→ Task requirements: Beginning with the line that contains "potential) | - | -0.46 |" in the material below, print each line exactly until the line that contains "geometry | -0.77 |" has been printed, then stop.
%%
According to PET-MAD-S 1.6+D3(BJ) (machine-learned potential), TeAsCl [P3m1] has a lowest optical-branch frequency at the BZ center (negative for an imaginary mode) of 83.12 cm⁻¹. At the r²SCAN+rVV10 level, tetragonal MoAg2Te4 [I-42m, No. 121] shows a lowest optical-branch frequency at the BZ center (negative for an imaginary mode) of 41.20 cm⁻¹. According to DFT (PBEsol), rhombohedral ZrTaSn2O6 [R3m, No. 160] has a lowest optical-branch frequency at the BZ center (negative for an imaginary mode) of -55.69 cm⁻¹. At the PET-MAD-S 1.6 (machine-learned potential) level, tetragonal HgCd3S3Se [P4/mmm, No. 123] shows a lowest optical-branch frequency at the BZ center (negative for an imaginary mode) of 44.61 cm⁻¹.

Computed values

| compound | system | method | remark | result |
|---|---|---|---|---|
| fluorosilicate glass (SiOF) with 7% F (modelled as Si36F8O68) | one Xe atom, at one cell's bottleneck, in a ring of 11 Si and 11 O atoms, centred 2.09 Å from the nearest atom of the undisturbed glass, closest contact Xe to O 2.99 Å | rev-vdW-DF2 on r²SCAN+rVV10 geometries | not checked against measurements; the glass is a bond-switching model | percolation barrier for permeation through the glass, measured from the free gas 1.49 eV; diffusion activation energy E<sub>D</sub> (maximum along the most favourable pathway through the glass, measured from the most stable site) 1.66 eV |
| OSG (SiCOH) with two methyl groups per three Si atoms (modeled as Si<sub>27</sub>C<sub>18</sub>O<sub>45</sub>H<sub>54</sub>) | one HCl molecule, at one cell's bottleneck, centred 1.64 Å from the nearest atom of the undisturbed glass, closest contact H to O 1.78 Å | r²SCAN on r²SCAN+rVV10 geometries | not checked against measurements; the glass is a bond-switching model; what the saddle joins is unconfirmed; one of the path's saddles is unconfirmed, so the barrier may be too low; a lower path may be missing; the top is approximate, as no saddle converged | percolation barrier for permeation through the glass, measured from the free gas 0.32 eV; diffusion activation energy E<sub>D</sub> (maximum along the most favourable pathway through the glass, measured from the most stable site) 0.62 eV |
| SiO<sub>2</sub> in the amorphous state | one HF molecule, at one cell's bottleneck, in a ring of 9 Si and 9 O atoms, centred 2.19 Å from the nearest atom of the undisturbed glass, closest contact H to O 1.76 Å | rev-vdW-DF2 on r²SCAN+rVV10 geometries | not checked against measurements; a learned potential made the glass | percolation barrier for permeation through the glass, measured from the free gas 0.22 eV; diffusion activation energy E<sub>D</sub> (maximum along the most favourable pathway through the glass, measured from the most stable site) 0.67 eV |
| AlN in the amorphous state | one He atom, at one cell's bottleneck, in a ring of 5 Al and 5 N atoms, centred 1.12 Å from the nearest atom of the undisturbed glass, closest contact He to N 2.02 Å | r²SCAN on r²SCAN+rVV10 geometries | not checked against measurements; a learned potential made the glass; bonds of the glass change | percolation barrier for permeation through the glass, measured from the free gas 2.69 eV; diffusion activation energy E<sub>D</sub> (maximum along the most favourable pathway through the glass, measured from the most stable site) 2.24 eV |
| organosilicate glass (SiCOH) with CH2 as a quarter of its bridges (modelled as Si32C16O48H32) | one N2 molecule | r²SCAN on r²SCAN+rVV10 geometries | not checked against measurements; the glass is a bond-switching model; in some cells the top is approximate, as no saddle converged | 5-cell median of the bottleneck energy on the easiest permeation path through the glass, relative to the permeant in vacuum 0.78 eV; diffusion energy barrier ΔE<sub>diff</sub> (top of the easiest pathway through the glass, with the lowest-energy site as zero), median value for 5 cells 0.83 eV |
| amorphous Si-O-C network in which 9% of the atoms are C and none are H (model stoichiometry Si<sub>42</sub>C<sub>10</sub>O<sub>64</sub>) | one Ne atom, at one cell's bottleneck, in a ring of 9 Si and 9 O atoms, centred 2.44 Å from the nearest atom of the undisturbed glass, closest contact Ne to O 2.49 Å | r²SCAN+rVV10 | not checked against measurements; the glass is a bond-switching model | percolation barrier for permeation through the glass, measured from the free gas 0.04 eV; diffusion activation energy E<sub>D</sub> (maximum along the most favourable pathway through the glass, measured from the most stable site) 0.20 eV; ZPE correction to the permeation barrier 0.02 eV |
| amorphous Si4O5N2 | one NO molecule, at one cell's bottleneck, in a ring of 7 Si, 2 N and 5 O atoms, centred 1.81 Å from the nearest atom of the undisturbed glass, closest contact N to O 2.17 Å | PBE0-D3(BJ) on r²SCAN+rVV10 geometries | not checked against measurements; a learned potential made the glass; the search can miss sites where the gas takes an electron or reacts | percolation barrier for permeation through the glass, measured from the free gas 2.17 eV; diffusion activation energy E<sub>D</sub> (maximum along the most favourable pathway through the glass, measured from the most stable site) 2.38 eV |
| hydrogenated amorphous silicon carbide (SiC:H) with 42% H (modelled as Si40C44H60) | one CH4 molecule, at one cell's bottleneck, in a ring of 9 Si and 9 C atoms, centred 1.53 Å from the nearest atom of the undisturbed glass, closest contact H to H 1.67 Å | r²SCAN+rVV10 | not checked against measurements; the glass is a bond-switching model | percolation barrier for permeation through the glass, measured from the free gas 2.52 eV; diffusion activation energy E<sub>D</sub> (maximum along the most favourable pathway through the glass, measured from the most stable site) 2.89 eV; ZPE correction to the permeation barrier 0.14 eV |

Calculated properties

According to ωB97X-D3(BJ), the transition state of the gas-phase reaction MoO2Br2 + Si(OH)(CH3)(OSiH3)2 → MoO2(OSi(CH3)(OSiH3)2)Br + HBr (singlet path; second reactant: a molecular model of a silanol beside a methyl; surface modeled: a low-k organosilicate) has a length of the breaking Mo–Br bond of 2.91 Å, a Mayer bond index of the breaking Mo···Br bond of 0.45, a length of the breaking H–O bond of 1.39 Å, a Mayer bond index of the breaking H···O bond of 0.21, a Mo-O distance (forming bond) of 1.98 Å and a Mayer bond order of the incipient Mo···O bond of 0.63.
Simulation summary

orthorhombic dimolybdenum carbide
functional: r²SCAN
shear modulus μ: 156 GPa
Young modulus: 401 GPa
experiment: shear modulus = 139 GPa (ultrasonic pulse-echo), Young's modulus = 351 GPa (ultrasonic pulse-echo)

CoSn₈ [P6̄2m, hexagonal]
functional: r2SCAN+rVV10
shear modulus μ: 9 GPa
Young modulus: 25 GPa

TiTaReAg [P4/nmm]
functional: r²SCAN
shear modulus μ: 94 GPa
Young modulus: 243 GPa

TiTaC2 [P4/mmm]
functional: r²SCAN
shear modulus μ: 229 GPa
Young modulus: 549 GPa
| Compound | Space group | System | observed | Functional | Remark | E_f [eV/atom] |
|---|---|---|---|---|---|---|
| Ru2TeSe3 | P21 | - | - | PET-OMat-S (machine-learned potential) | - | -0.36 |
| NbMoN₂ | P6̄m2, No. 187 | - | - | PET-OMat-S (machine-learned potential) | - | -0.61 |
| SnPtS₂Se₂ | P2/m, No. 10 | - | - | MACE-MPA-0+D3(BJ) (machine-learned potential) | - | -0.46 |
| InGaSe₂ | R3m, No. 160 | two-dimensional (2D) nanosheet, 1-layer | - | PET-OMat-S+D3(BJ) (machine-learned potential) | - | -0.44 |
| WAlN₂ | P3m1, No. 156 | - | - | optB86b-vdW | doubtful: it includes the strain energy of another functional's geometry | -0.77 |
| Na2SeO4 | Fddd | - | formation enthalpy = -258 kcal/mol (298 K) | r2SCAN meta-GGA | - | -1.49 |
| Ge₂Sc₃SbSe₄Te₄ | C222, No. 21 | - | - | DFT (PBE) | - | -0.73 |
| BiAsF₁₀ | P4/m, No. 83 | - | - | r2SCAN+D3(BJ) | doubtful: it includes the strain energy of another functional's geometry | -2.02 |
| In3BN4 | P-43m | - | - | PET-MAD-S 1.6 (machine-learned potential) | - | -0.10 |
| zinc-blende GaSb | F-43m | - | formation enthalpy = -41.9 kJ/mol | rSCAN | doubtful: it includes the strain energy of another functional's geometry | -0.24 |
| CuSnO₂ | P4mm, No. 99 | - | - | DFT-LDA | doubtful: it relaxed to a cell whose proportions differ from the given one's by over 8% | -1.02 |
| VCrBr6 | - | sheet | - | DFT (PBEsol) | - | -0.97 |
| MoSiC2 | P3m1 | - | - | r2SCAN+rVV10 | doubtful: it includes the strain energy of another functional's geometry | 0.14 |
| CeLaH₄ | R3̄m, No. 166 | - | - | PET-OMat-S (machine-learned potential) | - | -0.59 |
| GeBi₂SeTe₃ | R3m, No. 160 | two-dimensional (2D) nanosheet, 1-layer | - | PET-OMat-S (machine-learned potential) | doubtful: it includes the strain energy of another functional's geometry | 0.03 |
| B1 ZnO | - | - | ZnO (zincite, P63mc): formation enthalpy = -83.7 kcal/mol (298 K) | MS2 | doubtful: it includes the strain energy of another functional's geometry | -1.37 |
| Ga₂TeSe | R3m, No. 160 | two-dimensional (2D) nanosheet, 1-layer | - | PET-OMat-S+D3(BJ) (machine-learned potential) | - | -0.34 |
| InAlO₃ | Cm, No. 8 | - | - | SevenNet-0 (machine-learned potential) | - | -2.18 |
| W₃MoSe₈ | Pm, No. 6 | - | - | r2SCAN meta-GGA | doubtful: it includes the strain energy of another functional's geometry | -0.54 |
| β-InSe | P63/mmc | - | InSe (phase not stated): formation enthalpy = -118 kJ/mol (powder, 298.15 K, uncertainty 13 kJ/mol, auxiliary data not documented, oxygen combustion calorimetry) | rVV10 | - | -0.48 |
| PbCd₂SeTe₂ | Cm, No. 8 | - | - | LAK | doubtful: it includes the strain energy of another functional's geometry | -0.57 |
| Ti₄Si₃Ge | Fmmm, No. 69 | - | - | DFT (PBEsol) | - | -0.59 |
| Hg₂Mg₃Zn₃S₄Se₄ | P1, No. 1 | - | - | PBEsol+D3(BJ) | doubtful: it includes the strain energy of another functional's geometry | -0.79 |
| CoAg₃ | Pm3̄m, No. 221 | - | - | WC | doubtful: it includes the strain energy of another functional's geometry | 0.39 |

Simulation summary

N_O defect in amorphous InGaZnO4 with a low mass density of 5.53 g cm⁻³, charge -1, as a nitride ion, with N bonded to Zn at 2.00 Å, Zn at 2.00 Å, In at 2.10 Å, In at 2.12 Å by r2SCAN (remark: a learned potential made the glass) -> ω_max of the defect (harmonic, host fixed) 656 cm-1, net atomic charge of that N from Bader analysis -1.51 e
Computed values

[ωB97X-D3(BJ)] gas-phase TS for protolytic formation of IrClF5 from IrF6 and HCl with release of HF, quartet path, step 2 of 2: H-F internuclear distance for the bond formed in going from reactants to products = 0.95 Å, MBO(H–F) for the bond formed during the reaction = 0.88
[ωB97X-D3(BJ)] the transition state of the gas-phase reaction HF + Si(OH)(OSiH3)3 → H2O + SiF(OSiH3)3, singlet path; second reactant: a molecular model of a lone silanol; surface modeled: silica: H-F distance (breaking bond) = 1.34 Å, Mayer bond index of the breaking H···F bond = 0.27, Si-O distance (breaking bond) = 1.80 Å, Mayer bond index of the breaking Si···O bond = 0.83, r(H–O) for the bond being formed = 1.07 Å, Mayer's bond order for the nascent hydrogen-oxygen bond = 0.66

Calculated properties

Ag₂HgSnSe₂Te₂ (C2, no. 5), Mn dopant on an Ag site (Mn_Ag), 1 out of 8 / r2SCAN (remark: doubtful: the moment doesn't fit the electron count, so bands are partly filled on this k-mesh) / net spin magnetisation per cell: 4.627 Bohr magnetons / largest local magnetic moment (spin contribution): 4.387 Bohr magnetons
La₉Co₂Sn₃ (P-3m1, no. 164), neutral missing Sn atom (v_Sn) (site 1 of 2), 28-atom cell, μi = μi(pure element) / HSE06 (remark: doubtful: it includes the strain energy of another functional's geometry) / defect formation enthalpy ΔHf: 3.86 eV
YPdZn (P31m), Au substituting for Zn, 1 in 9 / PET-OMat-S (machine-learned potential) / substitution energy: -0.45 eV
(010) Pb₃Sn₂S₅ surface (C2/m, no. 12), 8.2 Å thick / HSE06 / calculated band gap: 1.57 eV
%%
→ Exercise response:
| SnPtS₂Se₂ | P2/m, No. 10 | - | - | MACE-MPA-0+D3(BJ) (machine-learned potential) | - | -0.46 |
| InGaSe₂ | R3m, No. 160 | two-dimensional (2D) nanosheet, 1-layer | - | PET-OMat-S+D3(BJ) (machine-learned potential) | - | -0.44 |
| WAlN₂ | P3m1, No. 156 | - | - | optB86b-vdW | doubtful: it includes the strain energy of another functional's geometry | -0.77 |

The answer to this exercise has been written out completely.